• _Directions for this task_: List every pair of places that the text about the Jericho Road names as having a border conflict or border clashes between them.

• _Text segment_:
As a metaphor, the Jericho Road is the bridge, or the doorway, or the alley, or the box where the more than 154,000 veterans must sleep tonight and on any given night because they have no home.

As a metaphor, the Jericho Road is the border conflict between Honduras and El Salvador, or between Israel and Palestine, or between North and South Korea, conflicts in which thousands upon thousands of people have been killed. It is also the border clashes between Mexico and the United States, clashes in which immigration enforcement threatens to further divide us as a nation.

You see, the Jericho Road is any place where there is violence. It is any place where there is oppression. It is any place where there is suffering. It is any place where people are robbed – robbed of their dignity; robbed of their love; robbed of their food, shelter and clothing; robbed of their value as human beings; and robbed of their life itself.

It is an uncomfortable truth that the Jericho Road is always with us because anger, poverty, hopelessness, ancient hatreds, oppression, violence, and death are always with us and they raise their ugly heads on the Jericho Road. In a 1967 speech, Dr. Martin Luther King Jr., spoke these challenging and moving words: “One day we must come to see that the whole Jericho Road must be transformed so that men and women will not be constantly beaten and robbed as they make their journey on life’s highway. True compassion is more than flinging a coin to a beggar; it is not haphazard and superficial. It comes to see that an edifice that produces beggars needs restructure.”  

Now the story of the Jericho Road is one of the most memorable narratives in all of literature. Of course, we do not know this recognizable tale as the story of the Jericho Road, but more familiarly as the Parable of the Good Samaritan – a story that asks the timeless question: Who is my neighbor?

There once was a man who was walking down a road – the Jericho Road. . .

This classic account begins with its ageless and enduring truths about how we ought to live our lives. The story of the Jericho Road calls us to be caring, compassionate human beings in the face of need on any of life’s Jericho roads.

Recently, I read of a priest who was riding a subway train one wintry day in Chicago. On this particular day, he noticed that an old woman shuffled into the train wearing only ragged clothes to protect her from the bitter and blustery Chicago winter wind. Her white, cracked, and bony hands clutched a worn shawl that she tightly wrapped around her. The priest watched her with both wonder and with pity.  At the next stop, an energetic young man strode confidently onto the subway train. His warm, high-fashion clothes offered a stark contrast to the old woman from the last stop. As he made his way to his seat, his eyes lingered for just a brief moment on the old woman. Three stops later, as the train slowed, he glided by her to the door and departed the train. On the woman’s lap lay his brown leather gloves. The priest observed, “I don’t know if he was a Christian or not. But I do know this: He saw her need and responded with compassion – while I just sat there. It never occurred to me to give her my gloves. That young man showed compassion in a way I’ll never forget”

• _Study material_:
Relaxed structures: Mn2CoNi

Biaxial strain was applied to Mn2CoNi in the (001) plane. Positive strain is tensile. Indices refer to the conventional cell of the ordered crystal (Pmmm). On the tetragonal axes of the simpler crystal in which Co and Ni aren't told apart, (001) is of the type {100}. The atoms and the rest of the lattice relaxed, so that the only stress is the imposed one.

Mn2CoNi (Pmmm), spin-polarized, relaxed in PBEsol (VASP):
{"group": "Pmmm", "cell": {"a": 2.453, "b": 3.511, "c": 4.909}, "sites": [["Co", "1f", 0.5, 0.5, 0], ["Mn", "2q", 0, 0, 0.246], ["Ni", "1h", 0.5, 0.5, 0.5]]}

Mn2CoNi (Pmmm), -0.5% biaxial strain in the (001) plane, spin-polarized, relaxed in PBEsol (VASP):
{"group": "Pmmm", "cell": {"a": 2.44, "b": 3.494, "c": 4.923}, "sites": [["Co", "1f", 0.5, 0.5, 0], ["Mn", "2q", 0, 0, 0.2458], ["Ni", "1h", 0.5, 0.5, 0.5]]}

Mn2CoNi (Pmmm), -1% biaxial strain in the (001) plane, spin-polarized, relaxed in PBEsol (VASP):
{"group": "Pmmm", "cell": {"a": 2.428, "b": 3.477, "c": 4.938}, "sites": [["Co", "1f", 0.5, 0.5, 0], ["Mn", "2q", 0, 0, 0.2457], ["Ni", "1h", 0.5, 0.5, 0.5]]}

Mn2CoNi (Pmmm), -1.5% biaxial strain in the (001) plane, spin-polarized, relaxed in PBEsol (VASP):
{"group": "Pmmm", "cell": {"a": 2.416, "b": 3.459, "c": 4.955}, "sites": [["Co", "1f", 0.5, 0.5, 0], ["Mn", "2q", 0, 0, 0.2456], ["Ni", "1h", 0.5, 0.5, 0.5]]}

Mn2CoNi (Pmmm), -1.5% biaxial strain in the (001) plane, other dimensions held, spin-polarized, relaxed in PBEsol (VASP):
{"group": "Pmmm", "cell": {"a": 2.416, "b": 3.459, "c": 4.909}, "sites": [["Co", "1f", 0.5, 0.5, 0], ["Mn", "2q", 0, 0, 0.2459], ["Ni", "1h", 0.5, 0.5, 0.5]]}
Relaxed point defects in CaNi (R-3m)

Each is one defect in a periodic cell, named by the atoms that it adds and removes. Nearby atoms may have rearranged, and its site needn't be the most stable one. Unless it was free, the lattice is the bulk crystal's, which may come from another functional.

One interstitial H atom (Ca6HNi6, net moment 0.5 μB), relaxed in r2SCAN with the lattice free:
13
Lattice="-0.0331 6.7491 0.5252 -5.8208 3.4055 -0.5303 -4.8363 -5.0532 6.2256" pbc="T T T"
Ni -5.828 5.646 -0.353
Ni -3.895 2.258 -0.292
Ni -3.895 4.515 -0.164
Ni -5.849 7.893 -0.167
Ni -1.962 5.618 0.174
Ca -6.141 3.281 1.356
Ca -2.201 3.164 1.878
Ca -4.105 6.634 1.896
H -8.257 4.243 2.853
Ca -6.587 -1.554 4.34
Ca -8.491 1.915 4.358
Ca -4.552 1.798 4.88
Ni -6.798 2.822 6.528
Relaxed structures: CrPt4CoP

In CrPt4CoP, every Co atom was replaced by Ni, Rh or Au. Each began in the structure of CrPt4CoP, and the atoms and the lattice relaxed within its symmetry.

CrPt4CoP (P4/mmm), spin-polarized, relaxed in PBEsol (our DFT code) (doubtful):
{"group": "P4/mmm", "cell": {"a": 3.847, "c": 6.647}, "sites": [["Co", "1c", 0.5, 0.5, 0], ["Cr", "1a", 0, 0, 0], ["P", "1d", 0.5, 0.5, 0.5], ["Pt", "4i", 0, 0.5, 0.2753]]}

CrPt4CoP (P4/mmm), spin-polarized, relaxed in BEEF-vdW (VASP) (doubtful):
{"group": "P4/mmm", "cell": {"a": 3.921, "c": 6.794}, "sites": [["Co", "1c", 0.5, 0.5, 0], ["Cr", "1a", 0, 0, 0], ["P", "1d", 0.5, 0.5, 0.5], ["Pt", "4i", 0, 0.5, 0.2791]]}

CrPt4CoP (P4/mmm), spin-polarized, relaxed in HSE06 (our DFT code) (doubtful):
{"group": "P4/mmm", "cell": {"a": 3.888, "c": 6.816}, "sites": [["Co", "1c", 0.5, 0.5, 0], ["Cr", "1a", 0, 0, 0], ["P", "1d", 0.5, 0.5, 0.5], ["Pt", "4i", 0, 0.5, 0.2848]]}

CrPt4NiP (P4/mmm), spin-polarized, relaxed in PBEsol (our DFT code):
{"group": "P4/mmm", "cell": {"a": 3.864, "c": 6.615}, "sites": [["Cr", "1a", 0, 0, 0], ["Ni", "1c", 0.5, 0.5, 0], ["P", "1d", 0.5, 0.5, 0.5], ["Pt", "4i", 0, 0.5, 0.2775]]}

CrPt4NiP (P4/mmm), spin-polarized, relaxed in BEEF-vdW (VASP):
{"group": "P4/mmm", "cell": {"a": 3.937, "c": 6.723}, "sites": [["Cr", "1a", 0, 0, 0], ["Ni", "1c", 0.5, 0.5, 0], ["P", "1d", 0.5, 0.5, 0.5], ["Pt", "4i", 0, 0.5, 0.2795]]}

CrPt4NiP (P4/mmm), spin-polarized, relaxed in HSE06 (our DFT code) (doubtful):
{"group": "P4/mmm", "cell": {"a": 3.879, "c": 6.79}, "sites": [["Cr", "1a", 0, 0, 0], ["Ni", "1c", 0.5, 0.5, 0], ["P", "1d", 0.5, 0.5, 0.5], ["Pt", "4i", 0, 0.5, 0.2831]]}

CrPt4RhP (P4/mmm), spin-polarized, relaxed in BEEF-vdW (VASP):
{"group": "P4/mmm", "cell": {"a": 3.93, "c": 6.936}, "sites": [["Cr", "1a", 0, 0, 0], ["P", "1d", 0.5, 0.5, 0.5], ["Pt", "4i", 0, 0.5, 0.2868], ["Rh", "1c", 0.5, 0.5, 0]]}

CrPt4RhP (P4/mmm), spin-polarized, relaxed in r2SCAN (our DFT code):
{"group": "P4/mmm", "cell": {"a": 3.882, "c": 6.885}, "sites": [["Cr", "1a", 0, 0, 0], ["P", "1d", 0.5, 0.5, 0.5], ["Pt", "4i", 0, 0.5, 0.2868], ["Rh", "1c", 0.5, 0.5, 0]]}

CrPt4AuP (P4/mmm), spin-polarized, relaxed in BEEF-vdW (VASP):
{"group": "P4/mmm", "cell": {"a": 4.001, "c": 7.028}, "sites": [["Au", "1c", 0.5, 0.5, 0], ["Cr", "1a", 0, 0, 0], ["P", "1d", 0.5, 0.5, 0.5], ["Pt", "4i", 0, 0.5, 0.2959]]}

CrPt4AuP (P4/mmm), spin-polarized, relaxed in r2SCAN (our DFT code):
{"group": "P4/mmm", "cell": {"a": 3.945, "c": 6.954}, "sites": [["Au", "1c", 0.5, 0.5, 0], ["Cr", "1a", 0, 0, 0], ["P", "1d", 0.5, 0.5, 0.5], ["Pt", "4i", 0, 0.5, 0.2952]]}

CrPt4AuP (P4/mmm), spin-polarized, relaxed in HSE06 (our DFT code):
{"group": "P4/mmm", "cell": {"a": 3.941, "c": 6.951}, "sites": [["Au", "1c", 0.5, 0.5, 0], ["Cr", "1a", 0, 0, 0], ["P", "1d", 0.5, 0.5, 0.5], ["Pt", "4i", 0, 0.5, 0.2976]]}

CrPt4AuP (P4/mmm), held on the lattice of CrPt4CoP, spin-polarized, relaxed in PBEsol (our DFT code):
{"group": "P4/mmm", "cell": {"a": 3.847, "c": 6.647}, "sites": [["Au", "1c", 0.5, 0.5, 0], ["Cr", "1a", 0, 0, 0], ["P", "1d", 0.5, 0.5, 0.5], ["Pt", "4i", 0, 0.5, 0.292]]}

CrPt4AuP (P4/mmm), held on the lattice of CrPt4CoP, spin-polarized, relaxed in BEEF-vdW (VASP):
{"group": "P4/mmm", "cell": {"a": 3.921, "c": 6.795}, "sites": [["Au", "1c", 0.5, 0.5, 0], ["Cr", "1a", 0, 0, 0], ["P", "1d", 0.5, 0.5, 0.5], ["Pt", "4i", 0, 0.5, 0.2939]]}

CrPt4AuP (P4/mmm), held on the lattice of CrPt4CoP, spin-polarized, relaxed in r2SCAN (our DFT code):
{"group": "P4/mmm", "cell": {"a": 3.883, "c": 6.784}, "sites": [["Au", "1c", 0.5, 0.5, 0], ["Cr", "1a", 0, 0, 0], ["P", "1d", 0.5, 0.5, 0.5], ["Pt", "4i", 0, 0.5, 0.2939]]}

CrPt4AuP (P4/mmm), held on the lattice of CrPt4CoP, spin-polarized, relaxed in HSE06 (our DFT code):
{"group": "P4/mmm", "cell": {"a": 3.887, "c": 6.816}, "sites": [["Au", "1c", 0.5, 0.5, 0], ["Cr", "1a", 0, 0, 0], ["P", "1d", 0.5, 0.5, 0.5], ["Pt", "4i", 0, 0.5, 0.2962]]}

Relaxed surfaces of PtNi9 (P4/nmm)

Miller indices refer to the conventional cell with roughly a = 2.5 Å, c = 35.2 Å. A slab's termination, or an adsorbate's site, needn't be the most stable one. Unless it was free, the lattice is the bulk crystal's, which may come from another functional.

A (001) slab (36 Ni and 4 Pt atoms, net moment 28.7 μB), relaxed in r2SCAN:
40
Lattice="2.5385 0 0 0 5.0769 0 0 0 51.0199" pbc="T T F"
Pt 0.635 4.443 9.115
Pt 1.904 1.905 9.338
Ni 0.635 0.653 11.265
Ni 0.635 3.156 11.266
Ni 1.904 4.443 12.921
Ni 1.904 1.905 12.98
Ni 0.635 0.626 14.631
Ni 0.635 3.183 14.631
Ni 1.904 1.905 16.3
Ni 1.904 4.443 16.306
Ni 0.635 0.637 17.977
Ni 0.635 3.172 17.977
Ni 1.904 1.904 19.652
Ni 1.904 4.443 19.651
Ni 0.635 0.635 21.325
Ni 0.635 3.174 21.325
Ni 1.904 1.904 22.999
Ni 1.904 4.443 22.999
Ni 0.635 0.635 24.673
Ni 0.635 3.173 24.673
Ni 1.904 1.904 26.347
Ni 1.904 4.442 26.347
Ni 0.635 0.634 28.021
Ni 0.635 3.173 28.021
Ni 1.904 1.903 29.695
Ni 1.904 4.442 29.694
Ni 0.635 0.634 31.368
Ni 0.635 3.172 31.369
Ni 1.904 1.902 33.043
Ni 1.904 4.443 33.043
Ni 0.635 0.634 34.72
Ni 0.635 3.172 34.714
Ni 1.904 1.913 36.389
Ni 1.904 4.432 36.389
Ni 0.635 0.634 38.04
Ni 0.635 3.172 38.099
Ni 1.904 1.885 39.755
Ni 1.904 4.459 39.754
Pt 0.635 0.634 41.682
Pt 1.904 3.173 41.905

A (001) slab with Ni12 beyond the crystal's formula (66 Ni and 6 Pt atoms, net moment 51.4 μB), relaxed in r2SCAN:
72
Lattice="3.5899 0 0 0 3.5899 0 0 0 73.9058" pbc="T T F"
Pt 0.897 1.795 7
Ni 2.692 0 7.1
Ni 0.897 0 8.801
Ni 2.692 1.795 8.801
Ni 2.692 0 10.49
Ni 0.897 1.795 10.485
Ni 0.897 0 12.167
Ni 2.692 1.795 12.167
Ni 2.692 0 13.838
Ni 0.897 1.795 13.84
Ni 0.897 0 15.512
Ni 2.692 1.795 15.512
Ni 2.692 0 17.187
Ni 0.897 1.795 17.186
Ni 0.897 0 18.86
Ni 2.692 1.795 18.86
Ni 2.692 0 20.533
Ni 0.897 1.795 20.533
Ni 0.897 0 22.207
Ni 2.692 1.795 22.207
Ni 2.692 0 23.88
Ni 0.897 1.795 23.88
Ni 0.897 0 25.553
Ni 2.692 1.795 25.553
Ni 2.692 0 27.225
Ni 0.897 1.795 27.225
Ni 0.897 0 28.896
Ni 2.692 1.795 28.896
Ni 2.692 0 30.569
Ni 0.897 1.795 30.569
Ni 0.897 0 32.247
Ni 2.692 1.795 32.247
Ni 2.692 0 33.917
Ni 0.897 1.795 33.917
Pt 0.897 0 35.83
Pt 2.692 1.795 35.83
Pt 2.692 0 38.075
Pt 0.897 1.795 38.075
Ni 0.897 0 39.989
Ni 2.692 1.795 39.989
Ni 2.692 0 41.659
Ni 0.897 1.795 41.659
Ni 0.897 0 43.337
Ni 2.692 1.795 43.337
Ni 2.692 0 45.009
Ni 0.897 1.795 45.009
Ni 0.897 0 46.681
Ni 2.692 1.795 46.681
Ni 2.692 0 48.353
Ni 0.897 1.795 48.353
Ni 0.897 0 50.026
Ni 2.692 1.795 50.026
Ni 2.692 0 51.699
Ni 0.897 1.795 51.699
Ni 0.897 0 53.372
Ni 2.692 1.795 53.372
Ni 2.692 0 55.046
Ni 0.897 1.795 55.046
Ni 0.897 0 56.719
Ni 2.692 1.795 56.719
Ni 2.692 0 58.394
Ni 0.897 1.795 58.394
Ni 0.897 0 60.066
Ni 2.692 1.795 60.068
Ni 2.692 0 61.739
Ni 0.897 1.795 61.739
Ni 0.897 0 63.421
Ni 2.692 1.795 63.416
Ni 2.692 0 65.105
Ni 0.897 1.795 65.105
Ni 2.692 1.795 66.806
Pt 0.897 0 66.906

Relaxed structures: Cu12Ga3Ge

Biaxial strain was applied to Cu12Ga3Ge in the (100) plane. Positive strain is tensile. Indices refer to the conventional cell of the ordered crystal (Fmm2). The atoms and the rest of the lattice relaxed, so that the only stress is the imposed one.

Cu12Ga3Ge (Fmm2), -0.5% biaxial strain in the (100) plane, relaxed in r2SCAN (VASP):
{"group": "Fmm2", "cell": {"a": 8.398, "b": 10.309, "c": 8.968}, "sites": [["Cu", "8c", 0, 0.125, 0.5814], ["Cu", "8c", 0, 0.1258, 0.0835], ["Cu", "8c", 0, 0.2496, 0.8334], ["Cu", "8d", 0.2496, 0, 0.6673], ["Cu", "16e", 0.2493, 0.1248, 0.4178], ["Ga", "4a", 0, 0, 0.3339], ["Ga", "8b", 0.25, 0.25, 0.1645], ["Ge", "4a", 0, 0, 0.8352]]}

Cu12Ga3Ge (Fmm2), -0.5% biaxial strain in the (100) plane, relaxed in PBEsol (VASP):
{"group": "Fmm2", "cell": {"a": 8.368, "b": 10.266, "c": 8.948}, "sites": [["Cu", "8c", 0, 0.1251, 0.5813], ["Cu", "8c", 0, 0.126, 0.0831], ["Cu", "8c", 0, 0.2497, 0.8336], ["Cu", "8d", 0.2498, 0, 0.6669], ["Cu", "16e", 0.2494, 0.1247, 0.418], ["Ga", "4a", 0, 0, 0.3335], ["Ga", "8b", 0.25, 0.25, 0.1652], ["Ge", "4a", 0, 0, 0.8345]]}

Cu12Ga3Ge (Fmm2), +0.5% biaxial strain in the (100) plane, relaxed in r2SCAN (VASP):
{"group": "Fmm2", "cell": {"a": 8.34, "b": 10.413, "c": 9.058}, "sites": [["Cu", "8c", 0, 0.1252, 0.5811], ["Cu", "8c", 0, 0.126, 0.0834], ["Cu", "8c", 0, 0.2499, 0.8332], ["Cu", "8d", 0.2495, 0, 0.6676], ["Cu", "16e", 0.2496, 0.1246, 0.4179], ["Ga", "4a", 0, 0, 0.3342], ["Ga", "8b", 0.25, 0.25, 0.1643], ["Ge", "4a", 0, 0, 0.8352]]}

Cu12Ga3Ge (Fmm2), +0.5% biaxial strain in the (100) plane, relaxed in PBEsol (VASP):
{"group": "Fmm2", "cell": {"a": 8.309, "b": 10.369, "c": 9.038}, "sites": [["Cu", "8c", 0, 0.1253, 0.581], ["Cu", "8c", 0, 0.1261, 0.083], ["Cu", "8c", 0, 0.2499, 0.8334], ["Cu", "8d", 0.2498, 0, 0.6671], ["Cu", "16e", 0.2496, 0.1246, 0.4181], ["Ga", "4a", 0, 0, 0.3336], ["Ga", "8b", 0.25, 0.25, 0.1651], ["Ge", "4a", 0, 0, 0.8345]]}

Cu12Ga3Ge (Fmm2), +1% biaxial strain in the (100) plane, relaxed in r2SCAN (VASP):
{"group": "Fmm2", "cell": {"a": 8.31, "b": 10.465, "c": 9.103}, "sites": [["Cu", "8c", 0, 0.1254, 0.581], ["Cu", "8c", 0, 0.126, 0.0835], ["Cu", "8c", 0, 0.25, 0.3331], ["Cu", "8d", 0.2495, 0, 0.6677], ["Cu", "16e", 0.2498, 0.1246, 0.4179], ["Ga", "4a", 0, 0, 0.3343], ["Ga", "8b", 0.25, 0.25, 0.1642], ["Ge", "4a", 0, 0, 0.8352]]}

Cu12Ga3Ge (Fmm2), +1% biaxial strain in the (100) plane, relaxed in PBEsol (VASP):
{"group": "Fmm2", "cell": {"a": 8.279, "b": 10.421, "c": 9.082}, "sites": [["Cu", "8c", 0, 0.1255, 0.5809], ["Cu", "8c", 0, 0.1261, 0.0831], ["Cu", "8c", 0, 0.2499, 0.3334], ["Cu", "8d", 0.2497, 0, 0.6671], ["Cu", "16e", 0.2498, 0.1245, 0.4182], ["Ga", "4a", 0, 0, 0.3338], ["Ga", "8b", 0.25, 0.25, 0.1651], ["Ge", "4a", 0, 0, 0.8344]]}

Cu12Ga3Ge (Fmm2), +1% biaxial strain in the (100) plane, other dimensions held, relaxed in r2SCAN (VASP):
{"group": "Fmm2", "cell": {"a": 8.368, "b": 10.465, "c": 9.103}, "sites": [["Cu", "8c", 0, 0.1253, 0.581], ["Cu", "8c", 0, 0.126, 0.0835], ["Cu", "8c", 0, 0.2499, 0.8331], ["Cu", "8d", 0.2495, 0, 0.6677], ["Cu", "16e", 0.2496, 0.1246, 0.418], ["Ga", "4a", 0, 0, 0.3342], ["Ga", "8b", 0.25, 0.25, 0.1641], ["Ge", "4a", 0, 0, 0.8353]]}

Cu12Ga3Ge (Fmm2), +1% biaxial strain in the (100) plane, other dimensions held, relaxed in PBEsol (VASP):
{"group": "Fmm2", "cell": {"a": 8.339, "b": 10.421, "c": 9.082}, "sites": [["Cu", "8c", 0, 0.1254, 0.581], ["Cu", "8c", 0, 0.1261, 0.083], ["Cu", "8c", 0, 0.25, 0.8334], ["Cu", "8d", 0.2498, 0, 0.6671], ["Cu", "16e", 0.2496, 0.1246, 0.4182], ["Ga", "4a", 0, 0, 0.3337], ["Ga", "8b", 0.25, 0.25, 0.1651], ["Ge", "4a", 0, 0, 0.8345]]}
Relaxed structures: AuCu

Films of AuCu with (110) faces were cut to different thicknesses. Each has the bulk's composition, and bare surfaces. The in-plane lattice was held at the bulk's, and all atoms relaxed.

The (110) surface of AuCu (P4/mmm), 4.0 Å film, relaxed in PBE (VASP):
4
Lattice="3.7398 0 0 0 4.0058 0 0 0 15.0207" pbc="T T F"
Au 0 2.003 6.452
Cu 1.87 0 6.671
Cu 1.87 2.003 8.35
Au 0 0 8.569

The (110) surface of AuCu (P4/mmm), 6.1 Å film, relaxed in PBE (VASP):
6
Lattice="3.7398 0 0 0 4.0058 0 0 0 17.0414" pbc="T T F"
Au 0 2.003 6.488
Cu 1.87 0 6.616
Au 0 0 8.521
Cu 1.87 2.003 8.521
Cu 1.87 0 10.425
Au 0 2.003 10.553

The (110) surface of AuCu (P4/mmm), 8.1 Å film, relaxed in PBE (VASP):
8
Lattice="3.7398 0 0 0 4.0058 0 0 0 19.0621" pbc="T T F"
Au 0 2.003 6.496
Cu 1.87 0 6.622
Au 0 0 8.532
Cu 1.87 2.003 8.496
Au 0 2.003 10.53
Cu 1.87 0 10.566
Cu 1.87 2.003 12.44
Au 0 0 12.567

The (110) surface of AuCu (P4/mmm), 10.1 Å film, relaxed in PBE (VASP):
10
Lattice="3.7398 0 0 0 4.0058 0 0 0 21.0828" pbc="T T F"
Au 0 2.003 6.509
Cu 1.87 0 6.626
Au 0 0 8.538
Cu 1.87 2.003 8.492
Cu 1.87 0 10.541
Au 0 2.003 10.541
Au 0 0 12.545
Cu 1.87 2.003 12.591
Cu 1.87 0 14.457
Au 0 2.003 14.574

• _Response box_: Honduras and El Salvador; Israel and Palestine; North and South Korea; Mexico and the United States